With Gervase Phinn

With Gervase Phinn

Gervase Phinn at Rickaro Books

Gervase Phinn at Rickaro Books

Last Friday, I spent another fascinating evening at Rickaro Books. I’d been looking forward to it with great anticipation since the Ian McMillan / Tony Husband event that took place several weeks ago. This time, the author was Gervase Phinn. I hadn’t met him before – though my husband is very familiar with his books – and he did not disappoint. The event was extremely well attended: I calculate that at least forty people managed to squeeze into this distinguished but pocket-sized bookshop.
He focused upon his latest book, Mangled English, which delights in highlighting the way we all misuse the language (I certainly do!), and touched upon such matters as mis-spellings, Spoonerisms, Malapropisms and howlingly bad verse (guilty!). He also told many amusing anecdotes about people he’d met. He now spends some of his time as a performing artist on cruise ships, so the tales he had to tell were varied. However, the one that I liked best – although it was also one of the most poignant – was the one about the old people in a care home. One of them was actually his mother-in-law. She was obviously out of the conversation (he was very sensitive in the way that he talked about her dementia), but he derived real humour from recounting the reaction of the old man who was sitting next to her when he was asked his name. He wouldn’t give it and, when asked whether he had played any part in ‘the war’, would only reply ‘I might have done’. Getting no other response from him, Gervase turned to his mother-in-law and asked her name. While she was struggling to remember it, the old man suddenly burst out: “Don’t tell him, Pikey!”
In a more serious vein, Gervase extolled the virtues of encouraging children to read at a young age – as he had himself been encouraged as a boy – and deplored the government’s ever-changing education strategy. As a former inspector of schools, he is better qualified than most to do so.

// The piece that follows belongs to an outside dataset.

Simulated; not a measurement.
{"formula": "Zr2CuIn", "space_group": "I4/mmm", "property": "electric field gradients and quadrupole couplings", "method": {"name": "r²SCAN", "program": "dft", "known_error": "In our tests on 74 crystals, 83 quadrupole couplings of various elements lay typically 10% from the measured ones, and within 25% four times in five, though small ones can be far off."}, "notes": ["The gradients are for atoms at rest. Vzz is the tensor's principal value of largest size. A coupling is the size of eQVzz/h, for the isotope's tabulated quadrupole moment Q (Stone, IAEA, INDC(NDS)-0833, 2021). A site's number counts its element's sites in the structure's order.", "Spin–orbit coupling is left out, which can move the gradients at and beside In. In our tests it moved some heavy elements' by next to nothing, and Bi's in Bi₂Se₃ by over half."], "caution": "Some of these results are doubtful; see the notes after them.", "structure": {"cell": {"a": 4.425, "c": 15.873}, "sites": [["Zr", "4c", 0, 0.5, 0], ["Zr", "4e", 0, 0, 0.148], ["Cu", "4d", 0, 0.5, 0.25], ["In", "4e", 0, 0, 0.3573]], "relaxed_in": "r²SCAN", "starting_structure": "a calculated one from the Alexandria database"}, "values": {"sites": {"Zr1": {"Vzz_1e21_V_per_m2": 3.16, "asymmetry": 0.02, "isotope": "91Zr", "quadrupole_coupling_size_MHz": 13.5, "highest_NQR_line_MHz": 4.04}, "Zr2": {"Vzz_1e21_V_per_m2": -2.92, "asymmetry": 0.0, "isotope": "91Zr", "quadrupole_coupling_size_MHz": 12.4, "highest_NQR_line_MHz": 3.73}, "Cu": {"Vzz_1e21_V_per_m2": 0.14, "asymmetry": 0.0, "Vzz_axis": "along c", "isotope": "63Cu", "quadrupole_coupling_size_MHz": 0.745, "highest_NQR_line_MHz": 0.373}, "In": {"Vzz_1e21_V_per_m2": 0.79, "asymmetry": 0.0, "isotope": "115In", "quadrupole_coupling_size_MHz": 14.8, "highest_NQR_line_MHz": 2.47}}}, "ground_state": {"method": "r²SCAN", "program": "dft", "energy_above_hull_meV_per_atom": 68, "magnetic_order": "none"}, "notes_on_the_results": {"notes": ["At Cu, a coarser mesh of k-points changes the gradient by 6%.", "By Löwdin's projections, Cu's d orbitals hold 9.69 electrons, and dxy + dx²−y² − (dxz + dyz)/2 − dz² is +0.01, with z along the axis of Vzz. These counts move charge from anions to cations, so they compare only between sites with like neighbours, and to about 0.03 electron. A positive imbalance makes Vzz more positive, but uneven p orbitals, which aren't counted, often outweigh it.", "At Zr1, Zr2 and In, a coarser mesh of k-points may change the gradient by up to a quarter, or by 0.04 × 10²¹ V/m² where it is small."]}, "run_times": {"this_property": ["r²SCAN single point with electric field gradients (8 atoms, 2,700 k-points): 13 s on 16 vCPUs (AMD EPYC).", "r²SCAN single point with electric field gradients (8 atoms, 1,200 k-points): 17 s on 4 vCPUs (AMD EPYC).", "r²SCAN single point (8 atoms, 576 k-points): 16 s on 4 vCPUs (AMD EPYC).", "Together these used 5.7 vCPU-minutes."]}}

He took an especial interest in the children at the event.
It was a privilege to meet him and I had two opportunities to talk to him. However, the best part of the evening for me was actually being at Rickaro Books itself, looking at the excellent rare books collection that is on sale there and drinking mulled wine – it was the gateway to Christmas for me, in fact. The experience was made even better by being invited to join Richard and Carole Knowles, the proprietors of the bookshop, for dinner afterwards in their local Italian restaurant . As I’ve said in a previous post, Richard and I go back a long way, and it was very good to have the opportunity to listen once more to his (sometimes elliptical, always amusing) take on life, the universe and bookselling… and to get to know Carole a little better.
Watch this space: I’m sure that there will be more posts about Rickaro Books in the future. Should you ever be in Horbury, I wholeheartedly recommend that you take a detour (it won’t be much of one, as the bookshop is in the very heart of the town) to pay a visit.